In your retirement plan through your employer, you likely have a list of funds from which to choose your investments. The funds are normally categorized into equity funds, fixed-income funds, international funds, etc. This makes it relatively easy to decide which funds you wish to own. However, when you make a contribution to your IRA, or when you have additional taxable savings that cannot be added to a retirement account, there’s no list from which to choose investments. You can pick whatever investment you choose – mutual funds, stocks, bonds, or other more exotic investments.
In your IRA, we suggest you first consider an equity fund such as an Index Fund based on the S&P 500. Many funds of this type exist, such as the Vanguard Index 500. Initially, you will need to make some minimum investment in the fund, typically $500 inside IRA accounts, and then you should be able to dollar-cost-average the remaining contribution over a period of time. For instance, if you contribute $5,000 to your IRA this year, make the initial $500 contribution into an Index Fund, then invest $450 monthly for 10 months until all the cash is invested. In future years, you will be able to dollar-cost-average your entire contribution over the course of the year, if you continue to invest in the same fund. You likely won’t need more than three or four mutual funds in your IRA. One large-cap, one mid-cap and one small-cap are often enough to get you well diversified across the whole spectrum of the equity market.
If you still have additional savings available after you make an IRA contribution and maximize contributions to your retirement plan, you should consider opening a brokerage account. Determine whether you plan to spend the funds in the account in the next 10 years. If so, you then should compare interest rates on U.S. Treasury bonds, CDs from local banks, and money market rates. You should choose one of these, depending on which choice offers you the highest after-tax return. We believe that any funds needed within 10 years should be invested in one of these vehicles.
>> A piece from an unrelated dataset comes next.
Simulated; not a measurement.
{"formula": "Fe10O11", "space_group": "P-1", "property": "dielectric response", "method": {"name": "r²SCAN+U (U = 2.5 eV on Fe) finite displacements for the vibrations and the Born charges, by forces and Berry phases, and HSE06 perturbation theory for the electronic permittivity, at 0 K, in its magnetic order", "program": "dft", "known_error": "In our tests of this method on magnetic insulators in which HSE06 gave a value, most of them with a U, the electronic permittivity was typically 5% from the measured one (12 crystals, whose mean errors reached 10%), and the static one typically 7% (15, many measured at room temperature, whose mean errors reached 21%)."}, "notes": ["Perturbation theory here doesn't take r²SCAN with spin, so the electronic permittivity is HSE06's, on the same structure.", "The indices and the reflectance, at normal incidence, hold well below the gap and above the vibrations, and the polarisability is by Clausius and Mossotti's relation. A single permittivity is a mean over directions, and the single index and the reflectance follow from the mean electronic permittivity. The principal indices are listed lowest first, and the birefringence is their spread.", "Tensors have x along a and y in the plane of a and b, and a Born tensor is that of the atom at its site's listed position, with a row for each direction of the field. An element's sites are numbered in the structure's order.", "The listed frequencies are harmonic, at Γ and transverse, with each degenerate set given once. Stability away from Γ wasn't calculated.", "The remaining notes are on the crystal's structure and ground state.", "In our tests on oxides, the gap in r²SCAN with a U missed measured ones by 0.5 eV on average, and was about as often too wide as too narrow.", "r²SCAN+U can choose the wrong magnetic order, or give one to a crystal that really has none."], "caution": "Some of these results are doubtful; see the notes after them.", "structure": {"cell": {"a": 5.339, "b": 6.699, "c": 6.773, "alpha": 107.16, "beta": 99.28, "gamma": 104.33}, "sites": [["Fe", "2i", 0.0603, 0.6857, 0.9179], ["Fe", "2i", 0.1551, 0.0552, 0.7387], ["Fe", "2i", 0.2255, 0.402, 0.5641], ["Fe", "2i", 0.324, 0.7678, 0.3607], ["Fe", "2i", 0.4115, 0.1606, 0.1838], ["O", "1a", 0, 0, 0], ["O", "2i", 0.0809, 0.3748, 0.8282], ["O", "2i", 0.1752, 0.7235, 0.6535], ["O", "2i", 0.2567, 0.072, 0.4485], ["O", "2i", 0.3288, 0.447, 0.2904], ["O", "2i", 0.4409, 0.8397, 0.0965]], "relaxed_in": "r²SCAN+U (U = 2.5 eV on Fe)", "starting_structure": "a calculated one from the Materials Project"}, "values": {"static_permittivity": 19.6, "electronic_permittivity": 6.03, "ionic_permittivity": 13.6, "refractive_index": 2.46, "principal_refractive_indices": [2.271, 2.436, 2.644], "birefringence": 0.373, "reflectance_below_the_gap": 0.177, "electronic_polarisability_Å3_per_formula_unit": 32.4, "static_permittivity_tensor": [[16.4, 1.1, 2.5], [1.1, 21.6, 0.2], [2.5, 0.2, 20.8]], "electronic_permittivity_tensor": [[5.28, 0.04, 0.39], [0.04, 6.04, -0.37], [0.39, -0.37, 6.77]], "born_charges_e": [{"site": "Fe1", "mean": 4.03, "tensor": [[3.34, 0.15, 0.27], [0.09, 4.49, -0.12], [0.21, -0.26, 4.26]]}, {"site": "Fe2", "mean": 2.23, "tensor": [[2.7, 0.06, 0.38], [0.01, 1.62, 0.19], [0.38, 0.33, 2.37]]}, {"site": "Fe3", "mean": 2.4, "tensor": [[2.21, 0.02, -0.21], [-0.02, 2.26, -0.27], [-0.28, -0.33, 2.73]]}, {"site": "Fe4", "mean": 2.13, "tensor": [[2.0, -0.03, -0.16], [-0.08, 2.77, 0.2], [-0.23, 0.44, 1.62]]}, {"site": "Fe5", "mean": 2.18, "tensor": [[2.3, -0.08, -0.25], [-0.1, 2.38, 0.28], [-0.21, 0.24, 1.85]]}, {"site": "O1", "mean": -2.35, "tensor": [[-2.36, 0.28, 0.11], [0.24, -2.69, -0.13], [-0.06, -0.32, -1.99]]}, {"site": "O2", "mean": -2.29, "tensor": [[-1.86, 0.04, 0.58], [0.21, -3.01, 0.05], [0.38, -0.02, -1.99]]}, {"site": "O3", "mean": -2.44, "tensor": [[-2.18, -0.06, 0.13], [0.06, -2.35, 0.1], [0.17, 0.28, -2.78]]}, {"site": "O4", "mean": -2.44, "tensor": [[-2.33, 0.02, -0.12], [0.04, -2.36, 0.02], [-0.08, -0.42, -2.62]]}, {"site": "O5", "mean": -2.44, "tensor": [[-2.5, 0.17, -0.41], [0.06, -2.45, -0.33], [-0.36, -0.08, -2.38]]}, {"site": "O6", "mean": -2.19, "tensor": [[-2.5, -0.45, -0.25], [-0.37, -2.0, -0.06], [0.05, -0.02, -2.08]]}], "infrared_active_frequencies_cm-1": [130, 139, 154, 156, 170, 183, 188, 220, 236, 242, 251, 254, 278, 292, 305, 310, 331, 344, 354, 359, 370, 380, 389, 401, 423, 474, 491, 508, 511, 535], "permittivity_that_each_adds": [0.17, 0.22, 0.5, 0.38, 0.21, 0.01, 0.14, 0.29, 0.95, 0.6, 0.87, 0.21, 0.39, 1.06, 2.24, 1.09, 1.11, 0.5, 0.93, 0.25, 0.12, 0.73, 0.24, 0.27, 0.0, 0.01, 0.01, 0.01, 0.01, 0.06], "other_optical_frequencies_cm-1": [130, 136, 150, 153, 155, 163, 172, 183, 192, 199, 230, 264, 271, 287, 293, 317, 330, 335, 354, 359, 371, 381, 405, 419, 428, 456, 466, 495, 504, 536], "highest_polar_longitudinal_frequency_cm-1": 604}, "ground_state": {"method": "r²SCAN+U", "program": "dft", "energy_above_hull_meV_per_atom": 51, "magnetic_order": "antiferromagnetic"}, "notes_on_the_results": {"notes": ["Of the 13.6 that the ions add to the mean permittivity, 2.24 comes from the vibration at 305 cm⁻¹ (kinetic energy 75% O and 25% Fe), 1.11 from that at 331 cm⁻¹ (80% O and 20% Fe) and 1.09 from that at 310 cm⁻¹ (88% O and 12% Fe). The lowest vibration that adds 0.1 or more is at 130 cm⁻¹ (92% Fe), and adds 0.17. The polar vibrations' mean frequency, weighted by what each adds and taken over inverse squares, is 257 cm⁻¹.", "The lowest optical vibration's kinetic energy is 96% Fe, and the highest one's 97% O.", "Where the gap without exact exchange is narrow or closed, as it is here, HSE06's electronic permittivity can be far off.", "The structure's symmetry forbids piezoelectricity.", "A comparison in PBEsol, with a U of 3.5 eV on Fe, on the crystal relaxed again, gave no result. One of its runs stopped before its end. That relaxation, and any run in PBEsol with phonons or Berry phases, count in this record's times, but not in its values.", "The remaining notes are on the crystal's structure and ground state.", "Another structure of this formula, one from the Materials Project in space group P-1 too but with its atoms arranged differently, lies 9 meV per atom below the crystal.", "The lowest calculated mixture of competing phases rests on the fitted energy of Fe, with which that metal's compounds are usually off by 0.1 eV for each of its atoms, and seldom by over 0.3. Alloys and other metal-rich compounds of Fe are left out in r²SCAN+U, and one of them might lower the mixture."]}, "run_times": {"this_property": ["r²SCAN+U finite-difference Γ-point phonons with their ground state (42 atoms, 64 k-points, spin-polarised): 2.3 h on 16 vCPUs (Intel Xeon).", "r²SCAN+U single point with Berry-phase polarisation, 64 runs (42 atoms, 140 k-points, spin-polarised): 2.5 to 13 min each on 16 vCPUs, summing to 6.5 h.", "HSE06 single point (42 atoms, 24 k-points, spin-polarised): 93 min on 16 vCPUs (Intel Xeon).", "HSE06 DFPT permittivity and Born charges with their ground state (42 atoms, 24 k-points, further k-points of its own for the field's response, spin-polarised): 49 min on 32 vCPUs (Intel Xeon).", "PBEsol+U single point, 3 runs (42 atoms, spin-polarised): from 33 s (24 k-points) to 44 s (96 k-points) on 16 vCPUs (Intel Xeon), summing to 1.9 min.", "PBEsol+U search for the lowest filling of the orbitals (42 atoms, 8 k-points, spin-polarised, light settings): 47 s on 16 vCPUs (AMD EPYC).", "PBEsol+U relaxation (42 atoms, 48 k-points, spin-polarised, 6 steps): 60 s on 16 vCPUs (Intel Xeon).", "PBEsol+U single point with band energies, 2 runs (42 atoms, 96 k-points, spin-polarised): 31 s (bands at 29 k-points) and 2.0 min (bands at 172 k-points) on 16 vCPUs.", "PBEsol+U DFPT Γ-point phonons, permittivity and Born charges with their ground state, unfinished (42 atoms, 64 k-points, spin-polarised): 13 h on 32 vCPUs (Intel Xeon).", "Together these used 593 vCPU-hours."]}}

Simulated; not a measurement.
{"formula": "Li6Fe5O12", "space_group": "C2", "property": "effective masses", "method": {"name": "r²SCAN+U without spin–orbit coupling or phonons, as the bare bands' conductivity masses, averaged over each edge's carriers at 300 K", "program": "The DFT code and BoltzTraP2 26.3.1"}, "notes": ["A carrier's mass is the harmonic mean over directions.", "The distance to the next band is the least at one k-point, among the states within 0.1 eV of the edge.", "A density-of-states mass is that of one band with both spins which would hold as many carriers.", "The moments are held in their order, which a real crystal may have lost at 300 K. Another order, even of nearly the same energy, can halve or double a heavy mass.", "These masses can depend strongly on the U, and with the same U two codes differed by a quarter in one of our tests. Real carriers in such a crystal may hop as small polarons, which are left out.", "Coordinates of k are in the reciprocal axes of the conventional cell.", "The remaining notes are on the crystal's structure and ground state.", "In our tests on oxides, the gap in r²SCAN with a U missed measured ones by 0.5 eV on average, and was about as often too wide as too narrow.", "r²SCAN+U can choose the wrong magnetic order, or give one to a crystal that really has none."], "caution": "Some of these results are doubtful; see the notes after them.", "values": {"electron_mass_mₑ": 3.6, "electron_masses_by_direction_mₑ": {"at 20° from [10−1]": 3.0, "along b": 3.9, "at 11° from [101]": 4.0}, "electron_density_of_states_mass_mₑ": 2.7, "effective_density_of_conduction_states_at_300_K_per_cm3": 1.1e+20, "conduction_bottom_at": "near k = (0, 0.82, 0.5)", "distance_to_the_next_conduction_band_of_its_spin_eV": 0.18, "distance_to_the_conduction_bottom_of_the_other_spin_eV": 1.06, "hole_mass_mₑ": 2.6, "hole_masses_by_direction_mₑ": {"at 10° from c": 1.5, "along b": 2.8, "at 10° from the normal to the bc plane": 8.6}, "hole_density_of_states_mass_mₑ": 4.8, "effective_density_of_valence_states_at_300_K_per_cm3": 2.7e+20, "valence_top_at": "near k = (0.24, 0.42, 0.11)", "distance_to_the_next_valence_band_of_its_spin_eV": 0.1, "distance_to_the_valence_top_of_the_other_spin_eV": 0.38}, "structure": {"cell": {"a": 5.267, "b": 8.507, "c": 9.391, "beta": 97.49}, "sites": [["Li", "2a", 0, 0, 0], ["Li", "2a", 0, 0.3316, 0], ["Li", "4c", 0.2317, 0.1672, 0.2389], ["Li", "4c", 0.2496, 0.847, 0.2438], ["Fe", "2a", 0, 0.6786, 0], ["Fe", "2b", 0, 0.1868, 0.5], ["Fe", "2b", 0, 0.8295, 0.5], ["Fe", "4c", 0.2433, 0.508, 0.2499], ["O", "4c", 0.0667, 0.0096, 0.3632], ["O", "4c", 0.0759, 0.5114, 0.8642], ["O", "4c", 0.1219, 0.8289, 0.8848], ["O", "4c", 0.1462, 0.1544, 0.8751], ["O", "4c", 0.1552, 0.3406, 0.3706], ["O", "4c", 0.1656, 0.6855, 0.3838]], "relaxed_in": "r²SCAN+U (U = 2.5 eV on Fe)", "starting_structure": "a calculated one from the Materials Project"}, "ground_state": {"method": "r²SCAN+U", "program": "dft", "energy_above_hull_meV_per_atom": 43, "magnetic_order": "ferrimagnetic"}, "notes_on_the_results": {"notes": ["HSE06 puts the conduction bottom at zone-boundary point k = (0, 1, 0.5), so the electrons' masses may differ from these.", "The gap of these bands, 0.53 eV, is well under HSE06's, 1.43, but HSE06 can overstate the gaps of such compounds, so either may be the nearer.", "The real crystal may be a metal, without these band edges."], "on_the_method": {"known_error": "We have no test on magnets or on bands as narrow as its electrons', whose masses depend strongly on the functional and the U, and whose real carriers often hop as small polarons."}}, "run_times": {"this_property": ["r²SCAN+U single point with band energies, 6 runs (23 atoms, 196 k-points, spin-polarised): from 28 s (bands at 2 k-points) to 3.6 min (bands at 320 k-points) on 16 vCPUs (Intel Xeon), summing to 11 min.", "BoltzTraP2, band interpolation and Boltzmann transport (23 atoms, 7 bands, 584 irreducible k-points): 8 s on 4 vCPUs (AMD EPYC).", "Together these used 3.0 vCPU-hours."]}}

If the funds are not needed within 10 years, consider either individual common stocks or mutual funds that invest in common stocks. You should dollar-cost-average funds into equities, investing approximately equal amounts each month during the year. For instance, if you assume you will be able to save $5,000 during the year, you could invest around $417 each month into an equity mutual fund.
You should only invest in mutual funds until you have approximately $50,000 invested. At that point, you should consider buying shares of individual common stocks. By holding common stocks, you should be able to better manage the tax consequences of the account. For instance, if you are holding a stock that has lost value during the year, you may choose to sell the stock and take the realized loss to offset other taxable gains you may have. Holding individual common stocks generally takes a little more work on your part than holding mutual funds does. Therefore, if you don’t want to put in a little time and learn about the companies in which you invest, you should consider continuing to invest in equity mutual funds.
We suggest that people avoid more exotic investment vehicles such as options and futures contracts. These investments are often very volatile and in many cases, your entire investment could easily drop to zero. While some professionals are able to make money trading these instruments, we believe it is best for the individual investor to avoid them altogether. We also suggest that day trading, or short-term trading, should be avoided as well. Day trading increases taxes and transaction costs, even when you are able to make money doing it. In most cases, people who attempt to day trade do not make money.
Hopefully, you now feel a little more prepared to enter the world of investments!